The purpose of this experiment was to test the hypothesis that adding a bias to the forget gate could improve on the ability of the network to "latch" onto long-term dependencies.
On paper, they are highly similar in that they have similar validation losses. The network with bias is slightly higher in terms of validation loss, but that's partially attributable to the fact that I used ever-so-slightly smaller batch sizes. On balance, one should be about as good as the other, although they may be better or worse than each other at certain things.
So, at the end of training, we landed somewhere in the solution space, and all we know for sure is that they're equidistant from being perfect.
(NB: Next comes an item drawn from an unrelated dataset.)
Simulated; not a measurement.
{"formula": "Ag2PbNpI8", "space_group": "P-1", "property": "orbital make-up of the electronic states", "method": {"name": "r²SCAN+U (U = 1 eV on Np), with Löwdin's projections of the states", "program": "dft", "known_error": "We haven't tested it with a U on an f shell, and without a U another choice of orbitals often changes a share by 10 to 60% of itself, and typically moves a centre by 0.1 eV, or by 0.3 for an early metal's d and 0.7 for a metal's p."}, "notes": ["The DFT code projects the states on free atoms' orbitals, made orthogonal by Löwdin's method, and our own script averages over energy, so counts and shares are approximate.", "A shell's centre is the mean energy of the middle 80% of its filled states, over all its element's atoms, and its marks are the means around their 10% and 90% points. Its count includes its share of the bonds, so a formally empty shell has one too.", "Energies are from the valence-band top, and states are counted down to −12 eV, or −17 for Pb 6s, Pb 6p, Np 6d and I 5p. A shell may have gaps between its marks, so its centre is a mean and needn't be a level. Weight in a distant band can pull a mark far out, and the centre too.", "The U lowers the filled states of the shell that it acts on and raises the empty ones, so these figures depend on its size.", "In reality the 5f states of Np are much changed by spin–orbit coupling and by correlation, which are left out, so their figures are only a rough guide.", "The shares of the highest filled and the lowest empty state are means over any states that are degenerate with them. Those within 0.3 eV can differ, since a flatter band nearby can outweigh that state.", "The rest of the states lies in shells that aren't named, such as most elements' outer s, or in no orbital, as between the atoms. Most metals' empty p shells aren't projected on, so their neighbours' counts and shares take in part of that weight.", "The d shell of Np is wide enough to take in part of the neighbours' states, so its weight in the filled states can be too high.", "These states are calculated without spin–orbit coupling, which would split I 5p and Pb 6p.", "The remaining notes are on the crystal's structure and ground state.", "The ground state's moments on neptunium are the spins alone, without the orbital moments that spin–orbit coupling brings. The real moments on neptunium, and their order, may be quite different, or they may vanish.", "r²SCAN+U can choose the wrong magnetic order, or give one to a crystal that really has none."], "caution": "The crystal's structure or ground state is in some doubt; see the notes after the results.", "values": {"filled_shells": {"Ag 4d": {"electrons_per_atom": 9.9, "centre_eV": -2.72, "lower_mark_eV": -3.6, "upper_mark_eV": -1.0}, "Pb 6s": {"electrons_per_atom": 2.0, "centre_eV": -7.23, "lower_mark_eV": -8.6, "upper_mark_eV": -2.1}, "Pb 6p": {"electrons_per_atom": 1.5, "centre_eV": null, "lower_mark_eV": null, "upper_mark_eV": -1.3}, "Np 6d": {"electrons_per_atom": 2.3, "centre_eV": null, "lower_mark_eV": null, "upper_mark_eV": -1.2}, "Np 5f": {"electrons_per_atom": 3.9, "centre_eV": -1.84, "lower_mark_eV": -2.3, "upper_mark_eV": -0.9}, "I 5p": {"electrons_per_atom": 5.3, "centre_eV": -1.77, "lower_mark_eV": -3.3, "upper_mark_eV": -0.5}}, "shares_within_0.3_eV_of_the_valence_band_top_percent": {"I 5p": 73, "Ag 4d": 20, "Np 5f": 2, "Pb 6s": 2, "Np 6d": 1, "the rest": 2}, "shares_within_0.3_eV_of_the_conduction_band_bottom_percent": {"Np 5f": 79, "I 5p": 19, "Ag 4d": 1, "the rest": 1}, "shares_of_the_highest_filled_state_percent": {"I 5p": 71, "Ag 4d": 18, "Np 5f": 5, "Pb 6s": 4, "the rest": 2}, "shares_of_the_lowest_empty_state_percent": {"Np 5f": 77, "I 5p": 20, "Ag 4d": 1, "the rest": 2}}, "structure": {"cell": {"a": 7.56, "b": 7.758, "c": 9.25, "alpha": 71.11, "beta": 89.86, "gamma": 79.89}, "sites": [["Ag", "2i", 0.4726, 0.3561, 0.1574], ["Pb", "1a", 0, 0, 0], ["Np", "1b", 0, 0, 0.5], ["I", "2i", 0.1056, 0.2571, 0.1957], ["I", "2i", 0.1267, 0.2314, 0.6698], ["I", "2i", 0.3644, 0.7615, 0.5448], ["I", "2i", 0.397, 0.7522, 0.0877]], "relaxed_in": "r²SCAN+U (U = 1 eV on Np)", "starting_structure": "a calculated one from the Alexandria database"}, "ground_state": {"method": "r²SCAN+U", "program": "dft", "energy_above_hull_meV_per_atom": 34, "magnetic_order": "antiferromagnetic"}, "notes_on_the_results": {"notes": ["Part of Pb 6p lies far down, among the s bands, which pull its lower mark down to −11.0 eV, and can pull its centre too, which comes out at −3.33 eV, so neither is given as a value.", "Part of Np 6d lies far down, among the s bands, which pull its lower mark down to −12.0 eV, and can pull its centre too, which comes out at −3.43 eV, so neither is given as a value.", "The remaining notes are on the crystal's structure and ground state.", "The spins lie 7.6 Å or more apart and hardly couple, so they would be paramagnetic at all but the lowest temperatures.", "The electrons with a U may settle in several states, and this is the lowest that a search found in this cell.", "The ground state's band edges weren't searched for again with spin–orbit coupling, so its gap with that may be too wide."]}, "run_times": {"this_property": ["r²SCAN+U single point with density of states (24 atoms, 36 k-points, 210-point k-mesh for the density of states, spin-polarised): 7.0 min on 16 vCPUs (Intel Xeon)."]}}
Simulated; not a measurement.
{"material": "amorphous In₄₂Zn₃₃Sn₂₅ oxide", "nominal_atomic_percent": {"In": 17.07, "O": 59.35, "Sn": 10.16, "Zn": 13.41}, "how_its_cells_were_made": "The learned potential PET-MAD-S 1.6 cooled 6 melts of about 98 atoms (starting temperature 3300 to 3800 K) at 73 to 250 K/ps, with its pressure corrected to DFT's, to 45% of their starting temperature, and then to 300 K in a few ps. VASP, in r²SCAN+rVV10 without spin, then relaxed each glass's atoms and volume at 0 K. Springs kept the hot anions from pairing. So fast a quench leaves more disorder than a real glass has, and the composition may really crystallise or unmix.", "cell": "Number 2 of 6. One cell's values scatter about the glass's.", "atoms_in_the_cell": {"In": 18, "O": 61, "Sn": 10, "Zn": 14}, "structure": {"method": "A learned potential's quench, last relaxed in r²SCAN+rVV10 by our DFT code.", "cubic_cell_side_angstrom": 10.968, "positions_angstrom": {"In": [[6.02, 0.3, 1.91], [10.68, 8.16, 4.21], [10.1, 1.87, 5.71], [5.21, 4.06, 3.06], [0.85, 3.05, 2.64], [1.66, 5.62, 9.8], [3.05, 8.76, 9.15], [0.94, 7.32, 6.92], [0.34, 10.21, 7.6], [5.95, 1.44, 5.17], [3.35, 3.21, 0.38], [8.03, 0.78, 7.66], [9.17, 0.28, 10.61], [10.81, 8.25, 10.7], [8.58, 2.43, 2.59], [7.07, 8.89, 9.84], [4.68, 6.51, 0.76], [5.91, 8.92, 6.75]], "O": [[7.0, 8.26, 5.02], [10.04, 7.01, 5.83], [5.15, 9.57, 8.6], [7.31, 0.91, 3.55], [0.96, 7.41, 2.7], [7.84, 4.6, 10.54], [8.04, 5.33, 5.02], [2.96, 4.42, 6.72], [0.5, 4.92, 3.72], [6.62, 1.44, 9.1], [4.37, 10.21, 2.89], [10.04, 3.8, 1.7], [3.83, 0.35, 5.44], [2.24, 4.55, 1.76], [2.47, 10.15, 7.59], [6.2, 7.03, 10.34], [3.04, 7.39, 7.55], [7.81, 1.59, 0.79], [7.22, 3.92, 2.8], [4.38, 8.22, 5.33], [4.94, 4.46, 1.03], [2.06, 6.65, 5.17], [1.23, 9.39, 0.75], [2.4, 1.56, 1.77], [3.25, 10.54, 10.38], [4.03, 5.28, 4.21], [10.91, 6.21, 0.1], [9.74, 0.03, 6.53], [3.03, 7.13, 10.53], [4.02, 1.74, 8.37], [1.81, 2.11, 10.35], [6.76, 10.74, 6.17], [8.05, 2.22, 6.07], [7.25, 7.64, 7.91], [10.62, 3.82, 6.21], [0.0, 3.99, 9.59], [10.65, 0.76, 1.12], [0.67, 5.73, 8.02], [10.27, 1.82, 3.66], [9.21, 6.93, 2.82], [0.87, 9.1, 5.76], [5.5, 3.17, 6.23], [6.04, 6.65, 2.53], [0.68, 8.47, 8.82], [1.96, 2.38, 4.35], [3.62, 7.5, 2.48], [0.26, 0.13, 9.55], [3.22, 4.3, 9.55], [9.52, 9.7, 3.51], [1.66, 10.4, 3.44], [6.06, 10.3, 0.05], [6.85, 9.38, 2.6], [5.33, 5.65, 7.29], [5.83, 4.04, 9.2], [8.21, 5.07, 7.69], [4.83, 1.99, 3.33], [8.95, 9.02, 0.26], [8.43, 10.16, 8.96], [9.29, 1.92, 9.1], [1.04, 1.74, 7.18], [5.06, 1.87, 0.26]], "Sn": [[0.32, 2.14, 9.02], [4.95, 0.41, 9.67], [2.29, 5.97, 3.29], [3.79, 6.21, 6.11], [1.55, 0.33, 0.27], [5.38, 8.32, 3.48], [6.78, 5.8, 8.86], [6.78, 2.89, 10.54], [4.38, 3.68, 7.9], [3.11, 0.85, 3.6]], "Zn": [[9.99, 5.19, 4.97], [1.56, 3.5, 5.88], [7.68, 5.8, 3.15], [7.84, 10.1, 4.46], [7.29, 4.01, 6.23], [2.9, 0.97, 7.05], [8.5, 8.57, 2.08], [2.82, 9.46, 5.72], [10.83, 0.02, 2.93], [9.68, 4.48, 10.9], [10.6, 5.84, 2.04], [8.1, 6.94, 6.18], [2.29, 8.91, 2.28], [10.05, 4.74, 7.93]]}}, "density": {"method": "The volume that VASP's r²SCAN+rVV10 gave after the learned potential's quench.", "known_error": "It was 4% from the measured density (root mean square) in 45 oxide glasses and dense films.", "g_per_cm3": 6.47}, "thermal_conductivity": {"method": "Calculated by the harmonic theory of Allen and Feldman, in r²SCAN+rVV10 without spin, by our plane-wave PAW DFT code. That relaxed the cell's atoms again at its volume, to 0.003 eV/Å, and found its force constants by perturbation theory, at 500 eV and Γ. They were interpolated to 4×4×4 wavevectors, with the long-ranged forces of the Born charges. A mode's diffusivity sums its couplings to the others by the heat flux, and we gave that sum's delta function a Gaussian's standard deviation of 0.94 meV, which is four spacings of the lower half of the modes. The modes have Bose–Einstein statistics, and the structure is frozen at every temperature. Anharmonicity, the long free paths of sound waves, any electrons' heat and a film's interfaces are left out.", "known_error": "It usually reads low, and it failed its check on films. For about 55 bulk oxide glasses at room temperature, it gave a median 0.8 of the measured value, and 0.65 to 1.1 for eight in ten. About a quarter of those were measured as diffusivities, which we multiplied by our own heat capacities. For 19 oxide and nitride films the median was 0.8 too, but that range was 0.5 to 1.6, and it predicted the changes between one laboratory's films no better than assuming none. In–Zn and In–Ga–Zn oxides read 0.45 to 0.75, and no oxide of Hf or Zr could be checked. Other temperatures are nearly unchecked, and the cold values can be much lower still, as Si₃N₄'s was at 100 K.", "at_300_k_w_per_m_k": 0.808, "along_x_y_and_z_at_300_k_w_per_m_k": [0.813, 0.835, 0.776], "by_temperature_w_per_m_k": {"100 K": 0.465, "150 K": 0.605, "200 K": 0.699, "250 K": 0.764, "300 K": 0.808, "400 K": 0.86, "500 K": 0.889, "600 K": 0.906}}, "dielectric_response": {"method": "Perturbation theory in r²SCAN+rVV10 by our DFT code, on a shifted 2×2×2 mesh, with the ions' part from the harmonic modes at Γ. One soft mode can dominate that part in a cell.", "known_error": "These weren't themselves checked against measurements. In 356 oxide cells both constants were a median 2% above those of a method in VASP, whose static constant erred by about 25% against measured oxides. That one was 1.6 to 1.8 times too high for five of nine films with much La or Zr, and only 0.4 to 0.6 of the four highest measured constants, those of Nb₂O₅, SrTa₂O₆, LaLuO₃ and a bismuth borate.", "electronic_dielectric_constant": 4.46, "static_dielectric_constant": 16.8, "mean_born_charges_e": {"In": 3.26, "O": -2.12, "Sn": 4.01, "Zn": 2.16}}, "notes_on_the_results": {"remarks": ["2 of the 6 melts showed Bragg peaks at first, and ended amorphous only when cooled again, faster."]}, "run_times": ["r²SCAN+rVV10 relaxation, perturbation theory with a field and Allen–Feldman sums in our DFT code (103 atoms): 762 s on 16 vCPUs (AMD EPYC)."]}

The question is: what trade-offs, if any, were made?
Experiment 1: Landfall
We prime the network to produce cards whose body text begins with "landfall -" to see whether the network will insert an ability with wording found on cards with landfall.
The network without bias invented an ability that cared about lands entering the battlefield in 34/34 observed instances (100% of the time)
The network with bias invented an ability that cared about lands entering the battlefield in 27/28 observed instances (96.42% of the time)
Note that landfall shows up on only 0.307% of all Magic cards, and the text is almost always the same, so what we're really testing here is the capacity for rote memorization. Both networks perform about as well as each other here.
Experiment 2: Burning Blaze
First, we use the sampling script to test the old and new versions of the network to generate a spell titled "Burning Blaze", an instant that costs RRR and whose text starts with "Burning Blaze deals X damage". We use the same sampling parameters in both cases (temperature at 0.6), the only thing we change is the network that we use.
The network without bias completed the card by adding a clause defining X in 31/66 observed instances (46.9% of the time)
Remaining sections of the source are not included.